An allocation to fixed income has traditionally been present in all but the most aggressive of portfolios, with conservative portfolios often being 100% fixed income. Certainly, many portfolios have benefited from their allocation to bonds over the last 35 years. But the wise investor should look forward, not backward, to determine if bonds will be able to deliver the dual role they have typically served.
But to look forward, we must examine the state of bonds today.
High Demand for Bonds
Yields have languished at historic lows and are slowly beginning to rise, but the demand for bonds has remained quite high ever since the credit crisis of 2007-08.
And why wouldn’t the demand be high when the following drove investors to bonds:
- Investors’ fears of equity markets in the 9+ year bull market
- Non-U.S. central banks maintained a healthy cushion of current account reserves
- Open market operations by the Federal Reserve Bank (i.e., “quantitative easing”)
- A very accommodative monetary policy
As demand for bonds has soared, the yield plummeted. As every student of finance knows, the yield on bonds is inversely related to its price. While the Fed eventually started a policy of tighter monetary conditions, the overhang from a nearly a decade of loose monetary policy still haunts the market.
This has left bond investors with an unattractive set of options:
- If rates stay low, bonds are unlikely to generate enough income to meet their spending needs.
- If rates increase, current bond holdings are susceptible to losses in value.
The Income Challenge
Historically, investors averaged 6.25% from Treasury bonds over the last 40 years. With rates roughly a third of that since the Financial Crisis, many investors were forced to reach for yield in riskier assets.
Think about it…at a 6.25% yield, a million-dollar position in ten-year Treasuries would produce $62,500 per year, or $625,000 over a decade. Alternatively, a 2.50% yield would produce only $25,000 per year. That’s roughly the definition of poverty-level income for a family of four….and that’s on a million-dollar portfolio.
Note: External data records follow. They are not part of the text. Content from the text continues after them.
{"formula": "FeF2 (P42/mnm, rutile)", "source": "measured", "density [g/cm³]": 4.3}
{"formula": "Na1.28Ca4.18Mg0.18Al10.30Si25.71O72(H2O)34 (C2/m, stilbite, from X-ray cell)", "source": "measured", "density [g/cm³]": 2.2}
{"formula": "Ca3Al2(SiO4)3 (grossular)", "source": "measured", "density [g/cm³]": 3.6}
{"formula": "Rb2Fe(SO4)2(H2O)6", "source": "measured", "density [g/cm³]": 2.5}
{"formula": "Sb2Se3 (Pnma, orthorhombic)", "source": "measured", "density [g/cm³]": 5.8}
{"formula": "KNbO2F (Pm-3m, cubic perovskite)", "source": "measured", "density [g/cm³]": 4.7}
{"formula": "Au0.899Pt0.101", "source": "measured", "density [g/cm³]": 20}
{"formula": "LuBO3 (Ce-doped)", "source": "measured", "density [g/cm³]": 7.4}
{"formula": "CdCrO4 (Cmcm)", "source": "measured", "density [g/cm³]": 4.4}
{"formula": "MgO (Fm-3m, periclase)", "source": "measured", "density [g/cm³]": 3.6}
{"formula": "YH2", "source": "measured", "density [g/cm³]": 4.3}
{"formula": "CuSO4(H2O)5", "source": "measured", "density [g/cm³]": 2.3}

So investors should welcome an increase in rates, right? With an increase in rates, a decrease in value follows threatening the capital preservation role of bonds.
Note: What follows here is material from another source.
AlF3
Bandgap: 11.0 eV

LaSeF (P4/nmm)
Bandgap: 2.2 eV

The Capital Preservation Challenge
Bonds have historically been able to provide not only capital appreciation but also capital preservation. Over the last 35 years (Jul 1983 – Jun 2018) the investment grade bonds of the Barclays U.S. Aggregate Index have averaged an annual rate of 7.03%. The graph below shows why.
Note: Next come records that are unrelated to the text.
- TiPd (Pmma): Austenite finish temperature (orthorhombic B19 to cubic B2, on heating) with 2 at.% Hf in place of Ti (Ti48Pd50Hf2), down from 587 degC in undoped TiPd: value (lab-measured) 570 degC
- AlFe3 (Fm-3m, polycrystal): Temperature at which D03 chemical order is lost (to B2, on heating the as-cast alloy at 2 K/min, approximate) in Fe73.5Al13.9Ga12.6, i.e. slightly Fe-poor Fe3Al with about 48% of the Al replaced by Ga; the temperature itself, not a shift from Fe3Al: value (lab-measured) 640 degC
- ZrO2 (P21/c): Temperature at which ZrO2 with 6% of its Zr replaced by Ce finishes returning from tetragonal to monoclinic on cooling (martensite finish, approximate): value (lab-measured) 642 degC
- NbRu (P4/mmm): Temperature of the martensitic transition of NbRu between the cubic CsCl-type phase (stable above) and the tetragonal phase (stable below), with almost no hysteresis: value (lab-measured) 900 degC
- LiAlO2 (P41212, powder): Temperature at which layered alpha-LiAlO2 (R-3m) begins to convert slowly to gamma-LiAlO2 (P41212) on heating at ambient pressure in 24 h stages (single-phase gamma only after 1000 degC); a kinetic onset, not an equilibrium temperature: value (lab-measured) 900 degC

Laboratory data

FeF2 (mean octahedral M-X distance, for Fe-F) by measurement -> bond length 2.1 Å
NaBrO3 (P213, no libration correction, for Br-O) by measurement -> bond length 1.6 Å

When V2Bi4O11 is measured, the gap is 2.0 eV.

Measured properties

As measured, ZnO (film, ZnO grown by plasma-enhanced MBE, with AlN) is found to have a size of the valence band offset of 0.4 eV. Si0.7Ge0.3 ((100) face, pseudomorphic, strained alloy on Si substrate, from quantum wells, with Si, Si0.7Ge0.3's edge is higher) was studied experimentally, and its size of the valence band offset equals 0.27 eV.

As inflation was tamed and interest rates descended from an eye-popping 15.8% in 1981, the value of high-yielding investment-grade bonds increased dramatically. Today, with yields at 2.85% there is little upside remaining. In fact, many would argue there is much more downside to bonds than upside.
With such a long, steady fixed-income bull market, it is easy to forget bonds can lose money, especially when interest rates change. In 2018, the Barclays Aggregate Bond Index is down -1.62% through June 30th.
The unfortunate reality is that the relationship between bond values and yields works in reverse: rising interest rates decreases the values of bonds. Duration measures the sensitivity of a bond’s price to changes in interest rates. With a current duration of 5.29 (Morningstar category average: Intermediate Term Bonds, 6/30/2018), the typical bond fund is very susceptible to capital losses should interest rates rise from their current 2.85% to the historical average over the last 40 years of 6.25%.
Those relying on bonds for downside protection or protection for their often irreplaceable capital might be in for a rude shock.
Rethinking Fixed Income
Previously bond holders were able to have their cake and eat it too. They received both income when yields were higher. Bonds provided not only capital preservation when equity markets sold off, but capital appreciation when yields fell. With the current state of bonds the way it is, investors must choose between yield or protection. They cannot have both.
This forces investors and advisors to rethink how they invest for income and manage market risk and what it means for their long term financial plans going forward. Instead of relying solely on bonds, many may have to look to alternative funds or strategies to fulfill the two roles bonds have done in the past.